The opening song "Driftin’ Back" kind of makes this point. It starts with Neil and his acoustic, strummin’ away, singin’ his ol’ song and then the Horse are faded in, rumbling along at full speed (which for the Horse isn’t actually that fast these days) – the effect is exactly that of remembering an old Crazy Horse song and it popping up in your mind, quite literally driftin’ back. Neil starts riffing on how MP3's only give you a tiny percentage of the actual music when you used get it all - the lyrics seem like random thoughts that pop into Neil's head - by the end he starts wondering if he should get himself a Hip Hop Haircut, but frankly it's not the words that really matter. The wistful, things used to be better, vibe is carried by the laid back but still urgent guitar work. The track lasts for nearly 28 minutes! That’s actually longer than the whole Neil Young and the Shocking Pinks album. By the 3 minute mark you know precisely how "Driftin’ Back" goes, and you’ve got another 25 minutes still to come. Yet it doesn’t get boring, at all. In fact I was really quite disappointed when it ended.
The album mixes a handful of really lengthy songs with a number of shorter tracks – such as the title song, which is swathed in phasing to an almost comical degree, or the jaunty "Born In Ontario", or "Twisted Road" with it’s namechecks for Dylan and the Dead.
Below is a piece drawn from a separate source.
First-principles data

B3LYP gives Ag2InGaGeO6 (C2, no. 5) an average volume per atom of 14.2 Å^3/atom. r2SCAN+D3(BJ) gives InGa3Sb2As2 (R3m, no. 160) an average volume per atom of 26.8 Å^3/atom. WC gives Na2MgGeSe4 (I-4, no. 82) (pressure: 1 GPa) (remark: doubtful: it relaxed to a cell whose proportions differ from the given one's by over 8%) an average volume per atom of 25.3 Å^3/atom. HSE06+D3(BJ) predicts that La2Se2S (R-3m, no. 166) has an average volume per atom of 29.9 Å^3/atom. HSE06 gives BeZnSi2Sb4 (I-4, no. 82) an average volume per atom of 25.9 Å^3/atom. PET-MAD-S 1.6 (machine-learned potential) gives Y4HfZrN6 (C2/m, no. 12) (-3.6% (001) biaxial strain) an average volume per atom of 12.9 Å^3/atom. HSE06 gives CaF2-type NiSi2 (+2.4% (111) biaxial strain) an average volume per atom of 13.4 Å^3/atom. Experimentally, unstrained NiSi2 (Fm-3m) has a volume of 13.17 Å³/atom (diffraction). SG4 predicts that BaPdIn (P-6m2, no. 187) has an average volume per atom of 28.9 Å^3/atom. HISS+SOC predicts that La2CuSi (Amm2, no. 38) has an average volume per atom of 26.2 Å^3/atom. PBEsol predicts that Mg5S3SeTe (Imm2) (at 2 GPa) has an average volume per atom of 24.2 Å^3/atom. PET-OMat-S (machine-learned potential) predicts that SrCdO2 (R-3m) has an average volume per atom of 15.4 Å^3/atom. PBEsol predicts that YbNi2Si2 (I4/mmm) (+1.5% biaxial strain in the (100) plane) has an average volume per atom of 14.6 Å^3/atom. rVV10 gives TiPt2S6 (C2/m, no. 12) an average volume per atom of 20.3 Å^3/atom. r2SCAN+D3(BJ) gives HgGaI4 (P-1, no. 2) an average volume per atom of 39.1 Å^3/atom. r2SCAN gives Ni2Sn (P4/nmm) an average volume per atom of 14.1 Å^3/atom. r2SCAN gives MgP (P-62m, no. 189) an average volume per atom of 18.6 Å^3/atom. PBEsol gives ScAgTe2 (P3m1, no. 156) an average volume per atom of 28.0 Å^3/atom. SevenNet-l3i5 (machine-learned potential) predicts that B4PAs2Sb (R3m, no. 160) (+1% (11-20) biaxial strain) has an average volume per atom of 14.5 Å^3/atom. vdW-DF3-opt2 predicts that HfTa3Nb2C6 (P3m1) has an average volume per atom of 11.3 Å^3/atom. HSE06 predicts that InGa4P2As3 (R3m, no. 160) (pressure: 4 GPa) has an average volume per atom of 21.9 Å^3/atom. PBEsol predicts that ZnInAl3 (Cm, no. 8) has an average volume per atom of 19.1 Å^3/atom. SevenNet-0 (machine-learned potential) gives YGe (P2_1/m, no. 11) an average volume per atom of 23.1 Å^3/atom. PET-OMat-S (machine-learned potential) predicts that NbPtAl2 (Cmmm, no. 65) has an average volume per atom of 15.8 Å^3/atom. r2SCAN predicts that Mg2Pb3S4Se (R3m, no. 160) has an average volume per atom of 30.0 Å^3/atom.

These slighter, shorter songs are terrific, and are arguably more directly emotional ("For The Love Of Man" is the most tender, being a delightful song for his son) but it’s the long ones which will, quite rightly gain most of the attention, and these are really what we all came for.
The bitter sweet "Ramada Inn" is a bit like an update of "Love And Only Love". Neil tosses out the lyrics like murmured asides, but he stil manages to paint an extraordinarily vivid picture (with such few words), of a couple in their twilight years. Once he's had a few drinks she barely recognizes her husband anymore, but they still, somehow, love each other.
"She's Always Dancing" has another classic Horse tune and a lovely chorus with some cracking harmonies from the four of them. In fact, one of the best parts about this album is the slightly wonky singing. The harmonies are just about there, the lead vocals are just about on track, but it's all a bit ramshackle and has a wry well worn feeling about it. The implication is that these guys still have it, but only just, but they are still gonna give you everything they've got.
The epic "Walk Like A Giant" carries on the album's main theme - a wistful look back at the past, when, as younger men, they were convinced that they could change the world. The cheery whistling that pops up at various stages is at odds with the sad sense of the words, that perhaps the optimism of youth doesn't actually change things after all.
Perhaps the only minus point on the album is the inclusion of the second, un-phased version of "Psychedelic Pill". It’s not that it’s bad or anything, far from it, but it seems wrong being tacked on the end after the massively drawn out ending of "Walk Like A Giant" which is the perfect conclusion to the album. So to stick a short track after that seems very out of place. And, what's more, the alternative version of "Psychedelic Pill" bizarrely fades out just before the end of the song, which makes it an even more inappropriate way to close the record. But that’s Neil for you. Even when you think you've got the measure of him and of this album he goes and does his own thing. Just when you don't expect it. Just because he can.
This album is very worthy successor to all the other Neil / Horse albums. It’s just like the very best of them, yet it’s still different, still fresh, still engaging and engrossing and I could listen to this sort of stuff for ever.